Go to the line in the entries below that holds "HfZr (R-3m)" and repeat exactly from there through the line that holds "formation enthalpy: -2.6 eV atom⁻¹", inclusive.

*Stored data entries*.
***

DFT results

trigonal Se, -1.5% [11-20] uniaxial strain
functional: r2SCAN+D3(BJ)
remark: doubtful
harmonic average of the effective mass of holes over crystal directions: 0.380 m_e
measured: unstrained Se (trigonal, P3121): hole mass 1.4 m_e (density-of-states)

CuAl3 (R-3m), +1% biaxial strain in the (11-20) plane
functional: DFT (PBE)
remark: doubtful
out-of-plane strain normal to (11-20): -1.040 %

AgGaTe2 (Ama2, #40)
functional: DFT (PBEsol)
formation enthalpy: -0.2 eV atom⁻¹
measured: AgGaTe2 (I-42d): formation enthalpy -140.2 kJ/mol, or -0.3633 eV/atom

Li2CdSnGe2 (R3m)
functional: MACE-MPA-0 (machine-learned potential)
volume per atom: 22 A^3/atom

NbO6Pb2Sc (Amm2, #38)
functional: HSE06 hybrid DFT
computed lowest direct band-gap energy E_dir: 3.857 eV
measured: NbO6Pb2Sc (alloy, Pm-3m): band gap 3.2 eV (optical absorption edge)

EuPbTe2 (R-3m, #166)
functional: SevenNet-0 (machine-learned potential)
bulk modulus K: 33 GPa

tetragonal BaTiO3 (P4mm)
functional: DFT-LDA
volume per atom: 12 A^3/atom
measured: volume 12.86 Å³/atom (diffraction)

KPb2 (Fd-3m, #227)
functional: DFT (PBEsol)
formation enthalpy: -0.2 eV atom⁻¹

HfZr (R-3m)
functional: DFT (PBE)
volume per atom: 23 A^3/atom

WRuIr2O8 (Pmmm), -4.5% biaxial strain in the (001) plane
functional: LAK
density of states N(E) averaged over approximately EF ± 0.4 eV: 0.404 states/eV per atom

Hf3SSe5 (R3), +1% biaxial strain in the (0001) plane
functional: SCAN
harmonic average of the effective mass of holes over crystal directions: 0.606 m_e

AsB6N5 (Cm, #8), under 12 GPa
functional: DFT-LDA
computed energy gap: 0.3 eV

Na2NbO6Ta (Pmm2, #25)
functional: DFT (PBE)
remark: doubtful: it includes the strain energy of another functional's geometry
formation enthalpy: -2.6 eV atom⁻¹

Al2Au (I4/mcm), +0.75% biaxial strain in the (110) plane
functional: DFT (PBEsol)
density of states N(E) averaged over approximately EF ± 0.2 eV: 0.360 states/eV per atom
total energy per atom referenced to zero strain: 1.046 meV per atom
mean in-plane normal stress in the tension-positive convention: 0.953 GPa

C4GeSi3 (Cm, #8), +3% shear deformation between [001] and [010]
functional: DFT (PBE)
computed lowest direct band-gap energy E_dir: 2.693 eV

AsMnNa (P4/nmm, #129), (110) in-plane biaxial strain of +1.2%
functional: DFT (PBE)
largest atomic spin magnetic moment: 3.312 μ_B
measured: unstrained AsMnNa (tetragonal Cu2Sb-type, P4/nmm): ordered moment 4 μB (powder, for Mn, neutron diffraction)

Sb2SrZn2 (P-3m1, #164), under 6 GPa
functional: PET-MAD-S 1.6 (machine-learned potential)
volume per atom: 24 A^3/atom
measured: Sb2SrZn2 (P-3m1) at ambient pressure: volume 27.06 Å³/atom (diffraction)

Al2GaSb3 (Cc, #9)
functional: HSE06@PBE
computed lowest direct band-gap energy E_dir: 1.534 eV

CRu3Zr (Pm-3m, #221)
functional: optB86b-vdW
density of states N(E) averaged over approximately EF ± 0.2 eV: 0.308 states/eV per atom
isotropic shear modulus μ (Hill approximation): 164.9 GPa
Young's modulus (Voigt–Reuss–Hill average): 412.4 GPa
elastic stiffness coefficient c11: 542.6 GPa
elastic stiffness coefficient c12: 141.7 GPa
elastic stiffness coefficient c44: 144.7 GPa

Ge5Pb (C2/m, #12), +3% [100] uniaxial strain, lateral dimensions fixed
functional: DFT (PBEsol)
remark: doubtful
total energy per atom referenced to zero strain: 7.121 meV per atom

Mo3NbS8 (Pmm2, #25), +4.5% [001] uniaxial strain
functional: r2SCAN+D3(BJ)
d_max from Nb to its first coordination shell: 2.491 Å
mean transverse strain ε_trans: -0.786 %

Sb (Pm-3m)
functional: r2SCAN meta-GGA
unit-cell edge length a: 3.087 Å
crystal density: 6.873 g cm⁻³
nearest-neighbor distance averaged over all atoms: 3.087 Å
measured: a = 3.16 Å (diffraction); Sb (alpha (grey), rhombohedral, R-3m): density 6.68 g/cm³ (298 K)

Al6NbTa (C2/m, #12), under 8 GPa
functional: DFT (PBEsol)
volume per atom: 15 A^3/atom

CuO2Rb3 (P21/c, #14), +4.5% shear deformation between [100] and [010]
functional: DFT (PBEsol)
total energy per atom referenced to zero strain: 1.606 meV per atom
τ: 0.484 GPa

MACE-MPA-0 (machine-learned potential) predicts that the neutral Mo vacancy (site 1 of 2) in Mo3Ta5 (space group P4/mmm, #123) (supercell size: 32 atoms, chemical potential limit: Mo-rich) has a ΔE_f of 3.1 eV. DFT-LDA gives the (110) surface of Ir4PdSc5 (space group P4/mmm, #123) (4.5 Å thick) (remark: doubtful: it includes the strain energy of another functional's geometry) a specific surface energy of 2.1 J/m^2. DFT-LDA predicts that InN2Sc3 (space group P63/mmc, #194) has a density of states within about 0.4 eV of the Fermi energy of 0.367 states/eV per atom. GGA-PBEsol predicts that Ti substituting for Y in Y2HfP3 (space group P-3m1) (1 in 8) has a density of states within about 0.4 eV of the Fermi energy of 0.322 states/eV per atom. GGA-PBEsol gives the (100) surface of In2NiSc2Sn4 (space group Cmmm, #65) (4.2 Å thick) a vacuum work function of 4.2 eV. HSE predicts that BaPb3Se3S (space group I4/mmm) has a formation energy from the elements of -1.0 eV atom⁻¹. HSE gives the (100) surface of Ca2InPt2 (space group C2/c, #15) (14.5 Å thick) a vacuum work function of 3.3 eV. r²SCAN gives the neutral Li vacancy in Cl6LiLuRb2 (space group Fm-3m, #225) (simulation box of 40 atoms) (remark: doubtful) a net spin magnetization integrated over the cell of 0.985 μ_B. r²SCAN gives the (110) surface of La3RhAu (space group Cmcm) (11.7 Å film) an average nearest-neighbor distance ⟨d_NN⟩ of 2.811 Å, a height difference between the highest and lowest nuclei in the film of 10.23 Å and a smallest interatomic separation of 2.562 Å. GGA-PBEsol gives a neutral Se-on-Hg antisite (site 4 of 5) in CdHg5SeTe5 (space group P1) (24-atom cell, from the pure elements) a ΔE_f of 1.5 eV. r²SCAN+D3(BJ)-ATM predicts that the (100) surface of AgAs2PdSr (space group P4/nmm, #129) (4.4 Å thick) has a density of states within about 0.2 eV of the Fermi energy of 0.430 states/eV per atom. r²SCAN gives a substitutional Cd impurity at the Mg site in Ag2Au5Mg (space group C2/m, #12) (site fraction 1/4) a density of states within about 0.4 eV of the Fermi energy of 0.272 states/eV per atom. GGA-PBEsol predicts that the (100) surface of SnZr2 (space group Pnma, #62) (5.9 Å thick) has a vacuum work function of 3.9 eV. HISS gives a substitutional F impurity at the O site in Cl5Cs2IrO (space group Cmcm, #63) (site fraction 1/4) a computed E_gap (HOMO-LUMO) of 2.626 eV, a net spin magnetization integrated over the cell of 7 μ_B and a maximum site-projected spin moment of 0.891 μ_B. HSE predicts that the (100) surface of BiCsMg (space group P4/nmm, #129) (5.0 Å thick) has a conduction band minimum below the vacuum level of 1.5 eV. GGA-PBEsol predicts that the neutral Se self-interstitial in Se4SiY5 (space group I4/m, #87) (30-site supercell, all Δμ = 0 relative to the elemental phases) has a ΔE_f of 2.0 eV. HSE predicts that a substitutional Ga impurity at the Ir site in B2 AlIr (site fraction 1/16) has a density of states within about 0.4 eV of the Fermi energy of 0.209 states/eV per atom. GGA-PBEsol gives Co2Cr2TaV3 (space group I4mm, #107) a formation energy from the elements of -0.1 eV atom⁻¹. r²SCAN+D4 gives neutral antisite P on the S sublattice in a sheet of Ag2CdP2S6 (simulation box of 33 atoms) a net spin magnetization integrated over the cell of 1 μ_B and a maximum site-projected spin moment of 0.333 μ_B. r²SCAN predicts that the (100) surface of Ba2MgB2S6 (space group C2/m) (9.9 Å film) has a conduction band minimum below the vacuum level of 2.2 eV. GGA-PBEsol gives Ba2SnTe3 (space group P-3m1, #164) a hole effective mass (harmonic mean over directions) of 0.625 m_0, a Voigt–Reuss–Hill shear modulus of 18.84 GPa, an aggregate Young's modulus Y (VRH) of 48.10 GPa, an elastic stiffness c11 of 58.67 GPa and an elastic stiffness c12 of 17.49 GPa. GGA-PBEsol predicts that Pt substituting for Au (next to 9 Au and 3 Zn) in Au3Zn (space group R-3m) (8.33% Pt) (remark: doubtful) has a density of states within about 0.4 eV of the Fermi energy of 0.346 states/eV per atom. MS0 predicts that neutral antisite Sb on the As sublattice in As2Bi3SbY6 (space group P-1, #2) (simulation box of 36 atoms) has a density of states within about 0.4 eV of the Fermi energy of 0.155 states/eV per atom. r²SCAN gives the neutral Pt vacancy (next to 8 Pt and 4 W) in NiPt6W (space group P4/mmm, #123) (simulation box of 32 atoms) a density of states within about 0.4 eV of the Fermi energy of 0.768 states/eV per atom, a degree of spin polarisation around E_F of -24.26 % and a maximum site-projected spin moment of 1.043 μ_B.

***

*Response box*.
HfZr (R-3m)
functional: DFT (PBE)
volume per atom: 23 A^3/atom

WRuIr2O8 (Pmmm), -4.5% biaxial strain in the (001) plane
functional: LAK
density of states N(E) averaged over approximately EF ± 0.4 eV: 0.404 states/eV per atom

Hf3SSe5 (R3), +1% biaxial strain in the (0001) plane
functional: SCAN
harmonic average of the effective mass of holes over crystal directions: 0.606 m_e

AsB6N5 (Cm, #8), under 12 GPa
functional: DFT-LDA
computed energy gap: 0.3 eV

Na2NbO6Ta (Pmm2, #25)
functional: DFT (PBE)
remark: doubtful: it includes the strain energy of another functional's geometry
formation enthalpy: -2.6 eV atom⁻¹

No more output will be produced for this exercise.